On 11/23/2025 6:55 PM, Ojaswin Mujoo wrote:
> On Fri, Nov 21, 2025 at 02:07:58PM +0800, Zhang Yi wrote:
>> Changes since v1:
>> - Rebase the codes based on the latest linux-next 20251120.
>> - Add patches 01-05, fix two stale data problems caused by
>
> Hi Zhang, thanks for the patches.
>
Thank you for take time to look at this series.

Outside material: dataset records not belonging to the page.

| Crystal | Functional | Remark | Density [g/cm³] |
|---|---|---|---|
| a-Si0.62Al0.25Ca0.13O1.745 | ML-r2SCAN+rVV10 | a learned potential made the glass | 2.5 |
| a-Zr0.41Te0.15S0.44 | ML-r2SCAN+rVV10 | a learned potential made the glass | 5.1 |
| amorphous Si64N36 oxynitride with 34% N | ML-r2SCAN+rVV10 | a learned potential made the glass | 3.1 |
| a-La0.41Zr0.3Hf0.29O1.795 | ML-r2SCAN+rVV10 | a learned potential made the glass | 6.9 |
| a-Mo0.19W0.13Ti0.09Te0.59 | ML-r2SCAN meta-GGA | a learned potential made the glass | 7.1 |
| a-Ta0.89B0.11O2.39 | ML-r2SCAN+rVV10 | a learned potential made the glass | 7.0 |
| amorphous Si16Se56Te28 | ML-r2SCAN+rVV10 | a learned potential made the glass | 4.3 |
| amorphous Sn48In28Fe24 oxide | ML-r2SCAN+rVV10 | a learned potential made the glass | 6.4 |
| a-Al0.73Pb0.27O1.365 | ML-r2SCAN+rVV10 | a learned potential made the glass | 4.9 |
| amorphous Ge11As9Ga80 | ML-r2SCAN+rVV10 | a learned potential made the glass | 5.6 |
| W0.43Fe0.24Al0.21Cu0.12 metallic glass | ML-r2SCAN meta-GGA | a learned potential made the glass | 12.4 |
| amorphous Ge37Si29Se34 | ML-r2SCAN+rVV10 | a learned potential made the glass | 4.2 |
| amorphous Mo91Na9 oxide | ML-r2SCAN+rVV10 | a learned potential made the glass | 4.5 |
| amorphous In96Mg4 oxide | ML-r2SCAN+rVV10 | a learned potential made the glass | 6.8 |
| amorphous Si85Co15 oxynitride with 69% N | ML-r2SCAN+rVV10 | a learned potential made the glass | 3.2 |
| amorphous B70Al30 oxide | ML-r2SCAN+rVV10 | a learned potential made the glass | 2.2 |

crystal & space group & case & theory & remark & transition level above valence band (0/-1) [eV] \\
\hline
monoclinic YCuS2 & P21/c, No. 14 & Cu antisite on the S site & ML-DD-RSH-CAM & further charges may be stable & 2.2 \\
monoclinic K3VO3S & P21/m, No. 11 & C at the O position & ML-HSE06 & further charges may be stable & 2.8 \\
orthorhombic ordered Sn0.5Ge0.5O2 & P2221, No. 17 & missing O atom & ML-DD-RSH-CAM & further charges may be stable & 4.8 \\
tetragonal BaZrN2 & P4/nmm, No. 129 & K at the Ba position & ML-HSE06 & further charges may be stable & 0.0 \\
GeSiB5 & C2 & Si vacancy & ML-r2SCAN with HSE06 band edges & further charges may be stable & 1.4 \\
tetragonal Cd3BeTe4 & I-42m, No. 121 & Cu at the Be position & ML-r2SCAN+rVV10 with HSE06 band edges & further charges may be stable & 0.4 \\
NaCaB5O9 & P21/c & Na on Ca's site & ML-DD-RSH-CAM & further charges may be stable & 3.0 \\
monoclinic Ca3HfZr2N6 & C2/m, No. 12 & C at the N position & ML-HSE06 & further charges may be stable & 0.6 \\
trigonal SiO2 & P3121, No. 152 & Al at the Si position & ML-HSE06 & further charges may be stable & 1.4 \\
monoclinic Y2SiO5 & P21/c, No. 14 & Al at the Si position & ML-r2SCAN with HSE06 band edges & further charges may be stable & 1.2 \\
hexagonal GaSe & P-6m2, No. 187 & P at the Se position & ML-DD-RSH-CAM & further charges may be stable & 0.3 \\
tetragonal ZnGeAs2 & I-42d, No. 122 & Co at the Zn position & ML-HSE06 & further charges may be stable & 0.9 \\
hexagonal La3AgSiS7 & P63, No. 173 & As at the S position & ML-r2SCAN with HSE06 band edges & further charges may be stable & 1.0 \\
orthorhombic BiVO4 & Pbcn, No. 60 & Mn at the vanadium position & ML-r2SCAN with HSE06 band edges & further charges may be stable & 2.0 \\
orthorhombic Si & Cmcm, No. 63 & substitutional Al & ML-r2SCAN with HSE06 band edges & further charges may be stable & 0.0 \\
monoclinic Sr2Mn3O8 & C2/m, No. 12 & Al at the Sr position & ML-r2SCAN with HSE06 band edges & further charges may be stable & 2.8 \\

Output of a DFT surrogate for known or invented materials.

Formula & Space group & Case & Functional & Remark & Result \\
\hline
Be$_{2}$Cd$_{2}$In$_{8}$W$_{7}$Se$_{19}$S$_{7}$ & No. 2 & indium on the tungsten site, in the growth regime where the defect forms most readily & ML-r2SCAN+rVV10 with HSE06 band edges & further charges may be stable & E$_{form}$ (E$_{F}$ at midgap) 2.42 eV \\
Sr2SmB3Ir3N3 & R3 & - & ML-DFT (r2SCAN) & - & room-temperature resistivity 33.9 uOhm cm \\
LaYTe$_{3}$ & No. 63 & magnesium-on-yttrium substitution & ML-hybrid DFT (HSE06) & further charges may be stable & (1−/0) CTL above the VBM 0.02 eV \\
SrPd$_{2}$(110) (Fd-3m)/LuNbO$_{4}$(110) (C2/c) interface & - & - & ML-r2SCAN+rVV10 with HSE06 band edges & this method failed a lab check & n-SBH 1.06 eV \\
Q: What does ML-r2SCAN+rVV10, without spin-orbit coupling, over all directions give for monoclinic Bi3InY3Se12 [No. 7]?
A: The conduction-band effective mass is 1.24 m0.

Task: estimate the ML-r2SCAN+rVV10 result for C16H11ClBr2O4 [P-1].
Answer: conduction-band effective mass 8.3 m0

Task: estimate the ML-DFT (r2SCAN) result for tetragonal RbKP2N4 [No. 84].
Answer: conduction-band effective mass 0.57 m0

Q: What does ML-r2SCAN+rVV10 give for KLaPo2 [R-3m]?
A: The conduction-band effective mass is 0.59 m0.

Q: What does ML-r2SCAN+rVV10 give for orthorhombic Si2LiScSe5 [No. 36]?
A: The conduction-band effective mass is 0.62 m0.

Q: What does ML-DFT (r2SCAN) give for Zn4MnSe4S [P21]?
A: The conduction-band effective mass is 0.199 m0.

Q: What does ML-DFT (r2SCAN) give for orthorhombic CaCdO2 [No. 33]?
A: The conduction-band effective mass is 0.37 m0.

Task: estimate the ML-r2SCAN+rVV10 result for triclinic AlCs6As3 [No. 2].
Answer: conduction-band effective mass 0.31 m0

Q: What does ML-DFT (r2SCAN) give for tetragonal AgGaTe2O8 [No. 82]?
A: The conduction-band effective mass is 0.38 m0.

Task: estimate the ML-DFT (r2SCAN) result for orthorhombic Rb2BiSeO8P [No. 73].
Answer: conduction-band effective mass 1.28 m0

Task: estimate the ML-r2SCAN+rVV10 result for rhombohedral Ir2LaNaF6 [No. 146].
Answer: conduction-band effective mass 1.44 m0

Q: What does ML-r2SCAN+U give for MnYCrF6 [P-31c]?
A: The conduction-band effective mass is 8.2 m0.

Task: estimate the ML-r2SCAN+U result for NaNiF3 [Pnma].
Answer: conduction-band effective mass 7.7 m0

Task: estimate the ML-DFT (r2SCAN) result for triclinic Cd2Zn3Ca2Ba3O10 [No. 2].
Answer: conduction-band effective mass 0.38 m0

Task: estimate the ML-r2SCAN+rVV10 result for monoclinic Sn3Zr9Te4P2SeO24 [No. 11].
Answer: conduction-band effective mass 0.84 m0

Task: estimate the ML-DFT (r2SCAN) result for rhombohedral YBaGe6PS11 [No. 160].
Answer: conduction-band effective mass 0.89 m0

Task: estimate the ML-DFT (r2SCAN) result for monoclinic ZnB2S4O16 [No. 14].
Answer: conduction-band effective mass 0.70 m0

Q: What does ML-r2SCAN+rVV10 give for monoclinic O10H10B2N4 [No. 11]?
A: The conduction-band effective mass is 6.0 m0.

Task: estimate the ML-r2SCAN+U result for InWO4 [Cmmm].
Answer: conduction-band effective mass 1.51 m0

Q: What does ML-r2SCAN+rVV10 give for rhombohedral AgCs5Sb2 [No. 166]?
A: The conduction-band effective mass is 0.30 m0.

Task: estimate the ML-r2SCAN+U result for rhombohedral Fe3MgLuO7 [No. 160].
Answer: conduction-band effective mass 3.9 m0

Task: estimate the ML-r2SCAN+rVV10 result for tetragonal ScKGeBr6 [No. 121].
Answer: conduction-band effective mass 7.3 m0

Q: What does ML-r2SCAN+rVV10 give for cubic ZrTe2O6 [No. 205]?
A: The conduction-band effective mass is 1.34 m0.

Q: What does ML-DFT (r2SCAN) give for tetragonal Cs20Se8I3Cl [No. 140]?
A: The conduction-band effective mass is 0.38 m0.

Task: estimate the ML-DFT (r2SCAN) result for orthorhombic WTaCsO6 [No. 74].
Answer: conduction-band effective mass 1.21 m0

Task: estimate the ML-DFT (r2SCAN) result for tetragonal Tb2Ba3O5Cl2 [No. 139].
Answer: conduction-band effective mass 0.61 m0

Q: What does ML-r2SCAN+rVV10 give for rhombohedral BiTl2RbCl6 [No. 146]?
A: The conduction-band effective mass is 1.66 m0.

Task: estimate the ML-DFT (r2SCAN) result for orthorhombic PaAc3Sr3TeO13 [No. 63].
Answer: conduction-band effective mass 9.3 m0

Q: What does ML-DFT (r2SCAN) give for rhombohedral TaTm2LiO6 [No. 146]?
A: The conduction-band effective mass is 4.6 m0.

Q: What does ML-r2SCAN+U+rVV10 give for trigonal ThPbBr6 [No. 162]?
A: The conduction-band effective mass is 4.3 m0.

Q: What does ML-r2SCAN+rVV10 give for Rb2PdS [Cmcm]?
A: The conduction-band effective mass is 0.59 m0.

Task: estimate the ML-r2SCAN+rVV10 result for orthorhombic CeKHCl6 [No. 38].
Answer: conduction-band effective mass 48 m0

> I've always felt uncomfortable with the ZEROOUT code here because it
> seems to have many such bugs as you pointed out in the series. Its very
> fragile and the bugs are easy to miss behind all the data valid and
> split flags mess.
>
Yes, I agree with you. The implementation of EXT4_EXT_MAY_ZEROOUT has
significantly increased the complexity of split extents and the
potential for bugs.
> As per my understanding, ZEROOUT logic seems to be a special best-effort
> try to make the split/convert operation "work" when dealing with
> transient errors like ENOSPC etc. I was just wondering if it makes sense
> to just get rid of the whole ZEROOUT logic completely and just reset the
> extent to orig state if there is any error. This allows us to get rid of
> DATA_VALID* flags as well and makes the whole ext4_split_convert_extents()
> slightly less messy.
>
> Maybe we can have a retry loop at the top level caller if we want to try
> again for say ENOSPC or ENOMEM.
>
> Would love to hear your thoughts on it.
>
I think this is a direction worth exploring. However, what I am
currently considering is that we need to address this scenario of
splitting extent during the I/O completion. Although the ZEROOUT logic
is fragile and has many issues recently, it currently serves as a
fallback solution for handling ENOSPC errors that arise when splitting
extents during I/O completion. It ensures that I/O operations do not
fail due to insufficient extent blocks.
Please see ext4_convert_unwritten_extents_endio(). Although we have made
our best effort to tried to split extents using
EXT4_GET_BLOCKS_IO_CREATE_EXT before issuing I/Os, we still have not
covered all scenarios. Moreover, after converting the buffered I/O path
to the iomap infrastructure in the future, we may need to split extents
during the I/O completion worker[1].
In most block allocation processes, we already have a retry loop to deal
with ENOSPC or ENOMEM, such as ext4_should_retry_alloc(). However, it
doesn't seem appropriate to place this logic into the I/O completion
handling process (I haven't thought this solution through deeply yet,
but I'm afraid it could introduce potential deadlock risks due to its
involvement with journal operations), and we can't just simply try again.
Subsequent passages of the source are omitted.